WORK ORDER =
Please go through the records below and return every line holding the word "lowest".

[[ MATERIAL PROVIDED, beginning ]]

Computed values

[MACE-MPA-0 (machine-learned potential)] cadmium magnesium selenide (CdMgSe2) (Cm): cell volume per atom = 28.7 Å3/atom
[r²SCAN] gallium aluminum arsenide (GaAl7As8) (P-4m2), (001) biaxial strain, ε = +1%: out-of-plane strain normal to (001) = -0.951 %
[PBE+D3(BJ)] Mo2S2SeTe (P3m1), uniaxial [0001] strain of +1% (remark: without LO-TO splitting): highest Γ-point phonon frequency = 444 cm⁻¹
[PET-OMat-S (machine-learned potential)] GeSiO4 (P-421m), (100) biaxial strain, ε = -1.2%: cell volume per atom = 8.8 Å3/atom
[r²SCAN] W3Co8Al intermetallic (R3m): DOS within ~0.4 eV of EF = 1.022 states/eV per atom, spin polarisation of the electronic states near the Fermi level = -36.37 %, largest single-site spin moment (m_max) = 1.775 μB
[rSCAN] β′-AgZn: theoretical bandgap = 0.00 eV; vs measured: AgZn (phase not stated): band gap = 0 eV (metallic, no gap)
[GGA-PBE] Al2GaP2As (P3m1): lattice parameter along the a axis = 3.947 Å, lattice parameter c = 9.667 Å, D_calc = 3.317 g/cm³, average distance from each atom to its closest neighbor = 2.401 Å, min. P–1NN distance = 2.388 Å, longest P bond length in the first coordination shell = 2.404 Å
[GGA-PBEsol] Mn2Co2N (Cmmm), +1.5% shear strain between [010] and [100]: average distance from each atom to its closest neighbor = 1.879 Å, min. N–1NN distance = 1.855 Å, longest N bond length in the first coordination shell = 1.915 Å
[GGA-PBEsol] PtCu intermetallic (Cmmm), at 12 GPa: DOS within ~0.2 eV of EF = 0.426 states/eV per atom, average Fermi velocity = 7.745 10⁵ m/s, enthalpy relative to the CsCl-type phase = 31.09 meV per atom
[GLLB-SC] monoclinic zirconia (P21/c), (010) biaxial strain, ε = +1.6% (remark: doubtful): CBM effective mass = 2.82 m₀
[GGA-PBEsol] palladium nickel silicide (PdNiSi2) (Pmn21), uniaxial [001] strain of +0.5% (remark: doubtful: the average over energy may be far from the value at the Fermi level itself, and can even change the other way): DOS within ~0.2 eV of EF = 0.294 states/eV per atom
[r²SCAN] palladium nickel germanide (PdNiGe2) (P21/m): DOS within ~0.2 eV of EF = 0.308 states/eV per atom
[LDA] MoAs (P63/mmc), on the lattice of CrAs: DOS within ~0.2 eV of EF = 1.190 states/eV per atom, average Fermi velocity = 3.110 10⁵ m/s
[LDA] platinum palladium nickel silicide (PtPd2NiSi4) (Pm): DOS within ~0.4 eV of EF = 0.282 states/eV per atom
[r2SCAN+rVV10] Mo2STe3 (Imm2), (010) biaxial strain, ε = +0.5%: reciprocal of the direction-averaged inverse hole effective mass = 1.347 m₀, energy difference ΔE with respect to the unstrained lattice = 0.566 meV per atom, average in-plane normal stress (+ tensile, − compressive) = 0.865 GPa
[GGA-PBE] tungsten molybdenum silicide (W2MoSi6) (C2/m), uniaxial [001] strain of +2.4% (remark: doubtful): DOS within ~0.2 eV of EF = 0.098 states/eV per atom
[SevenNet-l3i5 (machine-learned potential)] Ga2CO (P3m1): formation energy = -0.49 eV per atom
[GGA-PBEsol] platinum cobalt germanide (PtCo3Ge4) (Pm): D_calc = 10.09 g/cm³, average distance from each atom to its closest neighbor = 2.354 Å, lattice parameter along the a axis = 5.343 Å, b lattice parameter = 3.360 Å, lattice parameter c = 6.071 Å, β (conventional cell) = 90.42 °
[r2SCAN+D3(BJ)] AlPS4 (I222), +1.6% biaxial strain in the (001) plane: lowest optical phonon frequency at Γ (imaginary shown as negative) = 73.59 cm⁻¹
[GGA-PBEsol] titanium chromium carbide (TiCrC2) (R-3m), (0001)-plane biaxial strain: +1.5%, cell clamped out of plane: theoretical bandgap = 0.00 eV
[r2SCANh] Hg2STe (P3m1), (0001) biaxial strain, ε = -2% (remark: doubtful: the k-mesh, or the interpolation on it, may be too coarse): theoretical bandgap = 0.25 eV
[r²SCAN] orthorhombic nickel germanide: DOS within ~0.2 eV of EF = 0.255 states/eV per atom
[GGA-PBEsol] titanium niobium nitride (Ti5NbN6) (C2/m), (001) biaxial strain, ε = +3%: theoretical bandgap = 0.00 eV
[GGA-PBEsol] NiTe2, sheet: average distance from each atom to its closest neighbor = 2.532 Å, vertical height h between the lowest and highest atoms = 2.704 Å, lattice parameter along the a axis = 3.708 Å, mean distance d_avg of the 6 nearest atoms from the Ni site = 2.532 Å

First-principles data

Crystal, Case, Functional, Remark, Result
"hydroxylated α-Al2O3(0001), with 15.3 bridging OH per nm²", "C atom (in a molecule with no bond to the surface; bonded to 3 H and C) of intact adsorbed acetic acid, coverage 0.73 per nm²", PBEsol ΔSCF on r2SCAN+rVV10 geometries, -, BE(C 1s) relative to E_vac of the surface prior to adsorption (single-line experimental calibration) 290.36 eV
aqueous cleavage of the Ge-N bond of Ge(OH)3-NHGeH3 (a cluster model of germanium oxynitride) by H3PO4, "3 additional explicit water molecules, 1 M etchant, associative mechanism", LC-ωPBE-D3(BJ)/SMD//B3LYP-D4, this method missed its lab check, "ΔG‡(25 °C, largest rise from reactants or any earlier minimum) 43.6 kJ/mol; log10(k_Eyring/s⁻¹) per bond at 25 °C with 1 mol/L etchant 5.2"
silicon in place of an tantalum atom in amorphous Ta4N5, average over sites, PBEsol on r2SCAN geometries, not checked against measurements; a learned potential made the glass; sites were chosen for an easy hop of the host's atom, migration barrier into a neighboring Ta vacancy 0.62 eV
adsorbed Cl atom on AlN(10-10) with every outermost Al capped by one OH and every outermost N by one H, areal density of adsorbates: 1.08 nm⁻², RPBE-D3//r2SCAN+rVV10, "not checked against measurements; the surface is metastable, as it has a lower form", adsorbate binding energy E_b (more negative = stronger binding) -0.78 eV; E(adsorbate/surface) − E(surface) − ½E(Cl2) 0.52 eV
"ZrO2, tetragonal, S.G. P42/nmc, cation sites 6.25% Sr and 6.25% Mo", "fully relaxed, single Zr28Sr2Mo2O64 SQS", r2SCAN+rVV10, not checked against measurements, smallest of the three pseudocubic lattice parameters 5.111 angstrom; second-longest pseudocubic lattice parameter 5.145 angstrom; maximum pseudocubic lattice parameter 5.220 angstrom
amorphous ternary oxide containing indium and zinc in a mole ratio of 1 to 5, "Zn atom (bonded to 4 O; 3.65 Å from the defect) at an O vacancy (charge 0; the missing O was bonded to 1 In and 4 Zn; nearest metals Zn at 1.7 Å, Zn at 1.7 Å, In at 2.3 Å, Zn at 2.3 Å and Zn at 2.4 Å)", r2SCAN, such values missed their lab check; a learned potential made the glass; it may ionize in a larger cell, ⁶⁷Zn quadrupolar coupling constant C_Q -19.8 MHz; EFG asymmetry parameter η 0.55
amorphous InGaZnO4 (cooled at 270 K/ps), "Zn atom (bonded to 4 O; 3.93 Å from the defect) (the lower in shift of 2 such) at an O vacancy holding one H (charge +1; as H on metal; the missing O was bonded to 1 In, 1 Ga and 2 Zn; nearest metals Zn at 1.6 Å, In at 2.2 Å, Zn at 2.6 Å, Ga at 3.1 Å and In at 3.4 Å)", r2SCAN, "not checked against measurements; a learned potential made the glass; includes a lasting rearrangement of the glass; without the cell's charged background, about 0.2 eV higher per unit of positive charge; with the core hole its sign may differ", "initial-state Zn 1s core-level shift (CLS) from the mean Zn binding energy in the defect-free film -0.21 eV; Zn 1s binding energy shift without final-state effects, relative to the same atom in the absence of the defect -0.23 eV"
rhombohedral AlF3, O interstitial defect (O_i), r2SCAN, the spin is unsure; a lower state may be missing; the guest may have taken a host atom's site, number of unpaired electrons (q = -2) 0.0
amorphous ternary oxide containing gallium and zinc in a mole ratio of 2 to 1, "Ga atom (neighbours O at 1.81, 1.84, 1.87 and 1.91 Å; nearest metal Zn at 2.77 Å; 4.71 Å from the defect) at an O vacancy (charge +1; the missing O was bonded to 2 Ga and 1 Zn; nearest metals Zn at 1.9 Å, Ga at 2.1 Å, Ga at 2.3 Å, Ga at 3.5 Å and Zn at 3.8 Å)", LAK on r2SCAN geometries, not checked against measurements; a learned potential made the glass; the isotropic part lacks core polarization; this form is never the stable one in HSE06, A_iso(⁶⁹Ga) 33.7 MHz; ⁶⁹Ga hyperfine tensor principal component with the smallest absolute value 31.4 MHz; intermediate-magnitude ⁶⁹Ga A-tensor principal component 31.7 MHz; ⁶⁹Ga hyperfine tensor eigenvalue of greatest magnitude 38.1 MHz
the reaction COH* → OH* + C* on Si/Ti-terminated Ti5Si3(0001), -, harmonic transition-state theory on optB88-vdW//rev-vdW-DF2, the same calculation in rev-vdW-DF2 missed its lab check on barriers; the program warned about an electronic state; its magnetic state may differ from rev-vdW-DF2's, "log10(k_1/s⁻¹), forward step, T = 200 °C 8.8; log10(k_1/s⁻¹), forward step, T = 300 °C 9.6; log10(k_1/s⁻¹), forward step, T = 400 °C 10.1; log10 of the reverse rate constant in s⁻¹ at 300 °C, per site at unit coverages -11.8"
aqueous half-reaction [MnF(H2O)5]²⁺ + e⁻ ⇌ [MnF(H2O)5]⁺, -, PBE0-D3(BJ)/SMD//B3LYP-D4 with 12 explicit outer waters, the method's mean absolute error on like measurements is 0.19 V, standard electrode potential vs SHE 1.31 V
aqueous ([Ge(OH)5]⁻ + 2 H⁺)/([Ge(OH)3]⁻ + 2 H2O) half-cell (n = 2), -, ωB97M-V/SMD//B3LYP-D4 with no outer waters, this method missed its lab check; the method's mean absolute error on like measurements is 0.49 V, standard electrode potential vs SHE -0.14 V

[[ MATERIAL PROVIDED, end ]]
[[ MATERIAL PROVIDED, beginning ]]

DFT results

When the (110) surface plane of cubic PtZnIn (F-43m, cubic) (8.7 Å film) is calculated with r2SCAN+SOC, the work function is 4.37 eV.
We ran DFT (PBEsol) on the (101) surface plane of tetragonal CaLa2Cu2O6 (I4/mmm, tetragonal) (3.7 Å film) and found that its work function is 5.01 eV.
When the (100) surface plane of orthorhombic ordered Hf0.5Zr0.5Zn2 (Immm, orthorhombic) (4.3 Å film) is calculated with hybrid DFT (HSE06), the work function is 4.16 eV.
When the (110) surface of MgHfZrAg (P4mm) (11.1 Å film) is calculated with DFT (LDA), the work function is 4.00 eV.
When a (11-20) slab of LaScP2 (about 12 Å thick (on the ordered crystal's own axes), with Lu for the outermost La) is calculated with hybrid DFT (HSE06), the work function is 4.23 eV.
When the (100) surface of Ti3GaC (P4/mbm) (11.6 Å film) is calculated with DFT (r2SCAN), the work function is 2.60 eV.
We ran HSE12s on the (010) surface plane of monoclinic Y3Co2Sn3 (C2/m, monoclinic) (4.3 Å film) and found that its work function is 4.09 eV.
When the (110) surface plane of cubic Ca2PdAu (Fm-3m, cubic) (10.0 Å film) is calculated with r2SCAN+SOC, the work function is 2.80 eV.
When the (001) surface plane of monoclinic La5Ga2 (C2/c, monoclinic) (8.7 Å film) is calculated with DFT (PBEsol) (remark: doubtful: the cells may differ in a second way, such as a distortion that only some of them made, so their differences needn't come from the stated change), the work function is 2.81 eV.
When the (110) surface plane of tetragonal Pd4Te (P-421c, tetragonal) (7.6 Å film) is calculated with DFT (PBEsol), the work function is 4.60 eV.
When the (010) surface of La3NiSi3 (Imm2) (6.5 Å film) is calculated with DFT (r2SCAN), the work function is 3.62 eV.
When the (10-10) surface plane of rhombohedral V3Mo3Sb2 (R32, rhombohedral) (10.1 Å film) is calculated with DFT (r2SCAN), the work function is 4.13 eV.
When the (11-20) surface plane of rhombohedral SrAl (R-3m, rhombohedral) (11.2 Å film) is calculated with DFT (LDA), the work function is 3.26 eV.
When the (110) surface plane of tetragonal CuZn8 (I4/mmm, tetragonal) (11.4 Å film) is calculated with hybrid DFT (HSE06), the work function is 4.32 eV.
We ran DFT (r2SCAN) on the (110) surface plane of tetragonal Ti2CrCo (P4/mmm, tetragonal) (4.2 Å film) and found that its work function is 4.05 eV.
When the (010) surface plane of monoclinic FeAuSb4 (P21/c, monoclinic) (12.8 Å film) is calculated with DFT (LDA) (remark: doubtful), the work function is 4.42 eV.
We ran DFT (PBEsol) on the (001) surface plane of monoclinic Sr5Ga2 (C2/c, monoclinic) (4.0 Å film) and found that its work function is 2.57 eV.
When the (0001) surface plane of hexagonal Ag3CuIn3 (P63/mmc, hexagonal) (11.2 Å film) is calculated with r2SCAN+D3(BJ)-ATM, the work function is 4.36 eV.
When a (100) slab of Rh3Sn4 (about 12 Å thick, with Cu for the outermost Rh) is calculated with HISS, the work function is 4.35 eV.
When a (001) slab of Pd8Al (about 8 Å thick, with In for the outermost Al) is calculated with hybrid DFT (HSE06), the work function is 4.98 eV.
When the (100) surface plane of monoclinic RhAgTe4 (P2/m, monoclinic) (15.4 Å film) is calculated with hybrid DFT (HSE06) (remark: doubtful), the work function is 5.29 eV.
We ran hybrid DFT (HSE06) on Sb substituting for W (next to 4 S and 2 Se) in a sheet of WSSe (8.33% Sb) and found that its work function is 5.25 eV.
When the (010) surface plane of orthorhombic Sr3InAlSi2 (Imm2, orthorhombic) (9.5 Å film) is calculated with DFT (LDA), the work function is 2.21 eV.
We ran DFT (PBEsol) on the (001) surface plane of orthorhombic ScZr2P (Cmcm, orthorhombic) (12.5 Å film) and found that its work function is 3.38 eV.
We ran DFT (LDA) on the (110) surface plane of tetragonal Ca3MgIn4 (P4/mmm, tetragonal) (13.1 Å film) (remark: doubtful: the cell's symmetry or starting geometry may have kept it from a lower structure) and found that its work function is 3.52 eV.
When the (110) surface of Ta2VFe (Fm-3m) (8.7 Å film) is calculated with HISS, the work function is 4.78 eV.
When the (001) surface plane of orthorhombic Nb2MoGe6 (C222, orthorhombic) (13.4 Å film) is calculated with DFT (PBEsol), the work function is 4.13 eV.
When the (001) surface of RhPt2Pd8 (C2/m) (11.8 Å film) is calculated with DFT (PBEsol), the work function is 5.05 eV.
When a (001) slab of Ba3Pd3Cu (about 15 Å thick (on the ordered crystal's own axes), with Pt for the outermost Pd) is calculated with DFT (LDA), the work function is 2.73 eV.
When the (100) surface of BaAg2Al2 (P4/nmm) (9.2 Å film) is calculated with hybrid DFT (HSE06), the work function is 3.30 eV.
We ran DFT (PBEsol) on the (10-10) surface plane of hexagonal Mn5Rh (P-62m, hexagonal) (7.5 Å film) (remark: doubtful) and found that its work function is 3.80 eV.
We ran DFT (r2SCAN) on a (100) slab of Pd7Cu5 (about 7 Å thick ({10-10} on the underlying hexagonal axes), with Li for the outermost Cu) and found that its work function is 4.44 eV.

[[ MATERIAL PROVIDED, end ]]
[[ MATERIAL PROVIDED, beginning ]]

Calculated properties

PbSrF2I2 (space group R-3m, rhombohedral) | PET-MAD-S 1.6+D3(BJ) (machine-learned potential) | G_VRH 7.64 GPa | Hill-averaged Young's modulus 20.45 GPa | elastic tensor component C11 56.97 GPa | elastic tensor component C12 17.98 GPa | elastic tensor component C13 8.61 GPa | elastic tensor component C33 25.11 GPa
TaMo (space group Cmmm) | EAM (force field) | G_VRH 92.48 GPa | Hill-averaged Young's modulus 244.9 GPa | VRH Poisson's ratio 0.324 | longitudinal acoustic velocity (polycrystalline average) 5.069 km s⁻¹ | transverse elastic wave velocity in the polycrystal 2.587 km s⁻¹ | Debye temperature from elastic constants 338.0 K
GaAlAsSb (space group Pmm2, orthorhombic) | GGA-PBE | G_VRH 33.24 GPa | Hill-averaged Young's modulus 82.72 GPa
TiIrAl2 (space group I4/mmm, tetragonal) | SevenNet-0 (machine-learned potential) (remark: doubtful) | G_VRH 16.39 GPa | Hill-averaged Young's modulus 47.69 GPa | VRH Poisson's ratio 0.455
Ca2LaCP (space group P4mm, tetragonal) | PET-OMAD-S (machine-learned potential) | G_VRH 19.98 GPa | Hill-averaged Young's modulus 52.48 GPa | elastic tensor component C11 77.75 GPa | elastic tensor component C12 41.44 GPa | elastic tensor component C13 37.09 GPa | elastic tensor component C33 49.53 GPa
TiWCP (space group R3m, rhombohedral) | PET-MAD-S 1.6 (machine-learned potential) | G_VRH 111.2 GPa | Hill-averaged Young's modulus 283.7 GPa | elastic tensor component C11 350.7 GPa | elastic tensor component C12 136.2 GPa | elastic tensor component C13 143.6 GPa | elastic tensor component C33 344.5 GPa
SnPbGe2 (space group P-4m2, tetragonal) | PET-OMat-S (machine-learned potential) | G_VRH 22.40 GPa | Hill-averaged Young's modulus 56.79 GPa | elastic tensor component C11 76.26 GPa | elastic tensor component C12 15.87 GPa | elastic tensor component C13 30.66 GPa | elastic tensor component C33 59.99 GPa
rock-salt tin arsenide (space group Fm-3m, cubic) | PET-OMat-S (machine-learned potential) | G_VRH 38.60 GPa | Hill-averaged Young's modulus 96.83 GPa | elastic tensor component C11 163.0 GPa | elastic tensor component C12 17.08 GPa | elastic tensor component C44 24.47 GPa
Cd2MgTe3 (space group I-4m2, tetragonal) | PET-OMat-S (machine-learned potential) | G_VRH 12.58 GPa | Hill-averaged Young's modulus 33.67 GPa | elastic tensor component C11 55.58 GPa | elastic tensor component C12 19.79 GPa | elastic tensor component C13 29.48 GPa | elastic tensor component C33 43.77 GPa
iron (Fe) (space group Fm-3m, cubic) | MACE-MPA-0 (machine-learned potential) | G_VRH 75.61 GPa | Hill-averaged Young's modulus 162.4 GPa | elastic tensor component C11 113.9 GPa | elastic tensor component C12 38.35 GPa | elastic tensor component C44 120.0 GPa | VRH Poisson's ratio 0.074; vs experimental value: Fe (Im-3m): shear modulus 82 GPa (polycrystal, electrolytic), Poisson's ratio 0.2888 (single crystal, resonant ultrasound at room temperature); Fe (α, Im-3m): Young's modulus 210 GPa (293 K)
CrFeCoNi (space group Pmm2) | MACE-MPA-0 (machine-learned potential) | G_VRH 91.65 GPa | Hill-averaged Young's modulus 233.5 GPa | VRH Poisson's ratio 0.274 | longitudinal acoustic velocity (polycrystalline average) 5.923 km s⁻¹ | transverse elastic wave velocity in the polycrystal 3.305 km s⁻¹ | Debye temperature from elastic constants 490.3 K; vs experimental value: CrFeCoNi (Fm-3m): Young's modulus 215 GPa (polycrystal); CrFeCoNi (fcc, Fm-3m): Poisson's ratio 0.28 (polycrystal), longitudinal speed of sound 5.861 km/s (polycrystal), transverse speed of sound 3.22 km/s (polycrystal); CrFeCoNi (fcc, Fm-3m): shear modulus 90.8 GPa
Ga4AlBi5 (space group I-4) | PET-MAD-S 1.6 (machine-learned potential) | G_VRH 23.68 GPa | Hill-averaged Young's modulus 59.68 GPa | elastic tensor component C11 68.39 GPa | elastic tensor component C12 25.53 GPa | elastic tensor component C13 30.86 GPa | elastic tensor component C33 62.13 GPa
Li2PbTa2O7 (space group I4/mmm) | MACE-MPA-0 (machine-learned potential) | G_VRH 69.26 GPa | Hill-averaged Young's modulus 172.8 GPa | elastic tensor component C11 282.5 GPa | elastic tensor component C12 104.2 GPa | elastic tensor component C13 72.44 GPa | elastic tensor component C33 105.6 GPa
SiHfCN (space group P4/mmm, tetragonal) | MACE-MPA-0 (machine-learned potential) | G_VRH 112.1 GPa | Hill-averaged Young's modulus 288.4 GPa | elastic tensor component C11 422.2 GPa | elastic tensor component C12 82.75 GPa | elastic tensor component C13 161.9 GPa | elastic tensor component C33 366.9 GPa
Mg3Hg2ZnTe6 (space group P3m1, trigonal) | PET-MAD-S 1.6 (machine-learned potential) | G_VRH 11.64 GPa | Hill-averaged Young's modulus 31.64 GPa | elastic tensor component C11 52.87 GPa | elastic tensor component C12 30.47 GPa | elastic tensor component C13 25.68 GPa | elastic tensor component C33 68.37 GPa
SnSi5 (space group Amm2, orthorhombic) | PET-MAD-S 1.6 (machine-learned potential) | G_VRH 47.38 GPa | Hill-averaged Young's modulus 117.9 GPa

[[ MATERIAL PROVIDED, end ]]

RESPONSE AREA =
[r2SCAN+D3(BJ)] AlPS4 (I222), +1.6% biaxial strain in the (001) plane: lowest optical phonon frequency at Γ (imaginary shown as negative) = 73.59 cm⁻¹
[GGA-PBEsol] NiTe2, sheet: average distance from each atom to its closest neighbor = 2.532 Å, vertical height h between the lowest and highest atoms = 2.704 Å, lattice parameter along the a axis = 3.708 Å, mean distance d_avg of the 6 nearest atoms from the Ni site = 2.532 Å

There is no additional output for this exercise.